Where a line below includes the word "HISS", copy that line.

··· The input ···

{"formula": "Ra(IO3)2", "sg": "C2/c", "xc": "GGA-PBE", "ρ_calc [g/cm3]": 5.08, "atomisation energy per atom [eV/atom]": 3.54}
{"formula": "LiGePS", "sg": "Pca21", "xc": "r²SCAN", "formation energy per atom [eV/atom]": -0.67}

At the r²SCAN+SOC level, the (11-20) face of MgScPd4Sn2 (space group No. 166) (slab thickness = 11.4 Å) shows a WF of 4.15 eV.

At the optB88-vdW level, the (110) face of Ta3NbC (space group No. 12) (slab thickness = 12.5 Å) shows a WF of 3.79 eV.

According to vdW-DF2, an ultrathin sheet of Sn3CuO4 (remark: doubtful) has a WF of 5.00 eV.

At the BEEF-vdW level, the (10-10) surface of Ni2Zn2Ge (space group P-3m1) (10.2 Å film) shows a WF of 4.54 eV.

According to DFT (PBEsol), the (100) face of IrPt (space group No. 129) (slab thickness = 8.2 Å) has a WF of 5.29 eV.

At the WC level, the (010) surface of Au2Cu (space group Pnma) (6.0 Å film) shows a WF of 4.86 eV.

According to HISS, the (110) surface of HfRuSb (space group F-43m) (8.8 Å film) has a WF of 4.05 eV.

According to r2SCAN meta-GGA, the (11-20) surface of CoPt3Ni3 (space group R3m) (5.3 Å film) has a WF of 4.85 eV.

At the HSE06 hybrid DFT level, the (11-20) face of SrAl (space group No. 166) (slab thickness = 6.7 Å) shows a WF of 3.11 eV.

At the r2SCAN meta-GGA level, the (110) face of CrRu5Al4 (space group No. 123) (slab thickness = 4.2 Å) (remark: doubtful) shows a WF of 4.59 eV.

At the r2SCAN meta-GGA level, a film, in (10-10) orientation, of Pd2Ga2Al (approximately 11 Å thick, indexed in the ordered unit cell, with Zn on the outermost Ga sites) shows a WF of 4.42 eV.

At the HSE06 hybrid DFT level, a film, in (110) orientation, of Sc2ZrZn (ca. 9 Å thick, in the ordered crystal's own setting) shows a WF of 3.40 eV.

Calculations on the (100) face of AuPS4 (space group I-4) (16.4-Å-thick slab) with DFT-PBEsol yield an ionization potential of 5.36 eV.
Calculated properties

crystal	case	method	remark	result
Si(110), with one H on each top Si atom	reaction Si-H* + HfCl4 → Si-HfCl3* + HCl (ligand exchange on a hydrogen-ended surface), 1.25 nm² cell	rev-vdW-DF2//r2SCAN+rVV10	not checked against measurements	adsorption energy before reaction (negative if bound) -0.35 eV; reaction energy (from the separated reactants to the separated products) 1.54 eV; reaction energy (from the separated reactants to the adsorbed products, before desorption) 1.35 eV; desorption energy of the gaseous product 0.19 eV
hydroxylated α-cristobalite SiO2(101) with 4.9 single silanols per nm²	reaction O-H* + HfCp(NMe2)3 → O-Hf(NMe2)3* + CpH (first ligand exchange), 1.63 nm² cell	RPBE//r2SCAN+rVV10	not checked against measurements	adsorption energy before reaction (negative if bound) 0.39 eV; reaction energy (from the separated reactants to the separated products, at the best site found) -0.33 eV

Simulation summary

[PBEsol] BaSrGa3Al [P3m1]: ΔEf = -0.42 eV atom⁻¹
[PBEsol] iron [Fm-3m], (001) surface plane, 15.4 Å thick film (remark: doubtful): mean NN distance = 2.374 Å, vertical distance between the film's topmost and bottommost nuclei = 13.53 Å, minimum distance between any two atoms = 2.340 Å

···
··· The input ···

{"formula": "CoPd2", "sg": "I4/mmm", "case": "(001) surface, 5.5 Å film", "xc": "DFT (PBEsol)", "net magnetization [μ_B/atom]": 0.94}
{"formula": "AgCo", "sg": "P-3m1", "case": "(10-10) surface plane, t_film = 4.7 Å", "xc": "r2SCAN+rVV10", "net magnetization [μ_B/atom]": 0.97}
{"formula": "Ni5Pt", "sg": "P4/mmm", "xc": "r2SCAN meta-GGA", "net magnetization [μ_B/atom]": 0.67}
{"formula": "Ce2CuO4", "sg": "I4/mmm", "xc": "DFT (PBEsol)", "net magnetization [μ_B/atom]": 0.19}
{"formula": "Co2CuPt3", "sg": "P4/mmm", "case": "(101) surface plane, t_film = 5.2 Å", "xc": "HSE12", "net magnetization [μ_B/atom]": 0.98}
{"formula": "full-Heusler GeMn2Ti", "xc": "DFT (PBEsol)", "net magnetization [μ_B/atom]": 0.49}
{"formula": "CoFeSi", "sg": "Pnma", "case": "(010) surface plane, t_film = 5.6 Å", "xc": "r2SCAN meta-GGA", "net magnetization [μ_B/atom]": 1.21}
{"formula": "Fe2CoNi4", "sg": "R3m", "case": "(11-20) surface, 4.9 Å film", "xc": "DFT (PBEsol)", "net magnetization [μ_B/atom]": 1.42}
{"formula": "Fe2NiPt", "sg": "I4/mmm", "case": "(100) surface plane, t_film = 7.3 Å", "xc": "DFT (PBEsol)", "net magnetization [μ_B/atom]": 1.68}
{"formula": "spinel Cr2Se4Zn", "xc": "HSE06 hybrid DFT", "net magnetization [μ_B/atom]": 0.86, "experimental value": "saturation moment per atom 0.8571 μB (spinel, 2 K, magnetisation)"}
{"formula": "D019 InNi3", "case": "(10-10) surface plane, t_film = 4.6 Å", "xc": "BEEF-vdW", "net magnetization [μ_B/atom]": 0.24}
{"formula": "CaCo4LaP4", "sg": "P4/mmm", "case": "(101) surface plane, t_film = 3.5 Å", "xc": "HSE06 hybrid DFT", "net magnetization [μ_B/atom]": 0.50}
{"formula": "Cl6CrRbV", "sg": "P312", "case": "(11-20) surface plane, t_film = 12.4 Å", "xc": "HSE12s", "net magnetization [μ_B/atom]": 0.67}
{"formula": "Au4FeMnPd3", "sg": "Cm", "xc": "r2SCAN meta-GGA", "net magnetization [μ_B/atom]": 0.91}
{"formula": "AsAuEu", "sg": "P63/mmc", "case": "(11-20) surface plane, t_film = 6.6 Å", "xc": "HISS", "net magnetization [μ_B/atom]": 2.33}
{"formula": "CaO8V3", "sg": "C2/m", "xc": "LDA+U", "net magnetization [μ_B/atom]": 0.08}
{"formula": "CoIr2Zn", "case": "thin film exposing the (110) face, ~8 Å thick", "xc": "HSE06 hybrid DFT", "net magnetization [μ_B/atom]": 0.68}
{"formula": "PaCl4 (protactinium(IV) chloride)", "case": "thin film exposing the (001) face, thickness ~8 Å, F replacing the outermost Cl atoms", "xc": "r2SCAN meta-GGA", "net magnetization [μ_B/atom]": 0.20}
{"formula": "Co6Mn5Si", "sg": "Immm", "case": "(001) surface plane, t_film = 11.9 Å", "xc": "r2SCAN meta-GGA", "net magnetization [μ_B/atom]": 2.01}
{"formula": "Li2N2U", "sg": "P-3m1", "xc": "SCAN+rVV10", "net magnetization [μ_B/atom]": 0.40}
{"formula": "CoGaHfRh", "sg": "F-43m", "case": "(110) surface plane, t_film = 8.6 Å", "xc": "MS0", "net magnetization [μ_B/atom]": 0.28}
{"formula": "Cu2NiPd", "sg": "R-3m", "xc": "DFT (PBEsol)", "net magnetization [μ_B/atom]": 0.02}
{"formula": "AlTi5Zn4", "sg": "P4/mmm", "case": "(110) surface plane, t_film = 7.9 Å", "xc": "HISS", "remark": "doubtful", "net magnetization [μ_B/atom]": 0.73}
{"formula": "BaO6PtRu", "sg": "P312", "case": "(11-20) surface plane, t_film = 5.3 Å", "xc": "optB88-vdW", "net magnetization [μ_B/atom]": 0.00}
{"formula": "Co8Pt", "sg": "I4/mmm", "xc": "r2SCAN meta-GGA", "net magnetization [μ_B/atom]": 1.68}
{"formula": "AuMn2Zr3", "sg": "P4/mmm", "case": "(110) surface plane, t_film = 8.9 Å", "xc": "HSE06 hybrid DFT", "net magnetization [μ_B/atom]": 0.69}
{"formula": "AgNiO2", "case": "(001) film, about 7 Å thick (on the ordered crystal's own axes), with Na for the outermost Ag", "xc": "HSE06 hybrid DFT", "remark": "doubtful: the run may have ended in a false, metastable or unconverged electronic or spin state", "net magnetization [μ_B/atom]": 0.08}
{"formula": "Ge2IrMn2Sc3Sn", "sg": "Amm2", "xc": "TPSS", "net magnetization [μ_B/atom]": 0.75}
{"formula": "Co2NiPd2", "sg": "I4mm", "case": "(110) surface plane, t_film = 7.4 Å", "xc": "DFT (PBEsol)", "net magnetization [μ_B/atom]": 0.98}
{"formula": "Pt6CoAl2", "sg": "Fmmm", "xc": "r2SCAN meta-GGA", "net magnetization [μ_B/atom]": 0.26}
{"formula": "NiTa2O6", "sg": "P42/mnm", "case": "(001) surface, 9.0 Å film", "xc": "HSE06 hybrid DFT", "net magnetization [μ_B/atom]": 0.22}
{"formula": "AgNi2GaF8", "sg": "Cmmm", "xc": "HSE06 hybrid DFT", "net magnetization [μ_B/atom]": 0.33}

···

→ Finished task
According to HISS, the (110) surface of HfRuSb (space group F-43m) (8.8 Å film) has a WF of 4.05 eV.
{"formula": "AsAuEu", "sg": "P63/mmc", "case": "(11-20) surface plane, t_film = 6.6 Å", "xc": "HISS", "net magnetization [μ_B/atom]": 2.33}
{"formula": "AlTi5Zn4", "sg": "P4/mmm", "case": "(110) surface plane, t_film = 7.9 Å", "xc": "HISS", "remark": "doubtful", "net magnetization [μ_B/atom]": 0.73}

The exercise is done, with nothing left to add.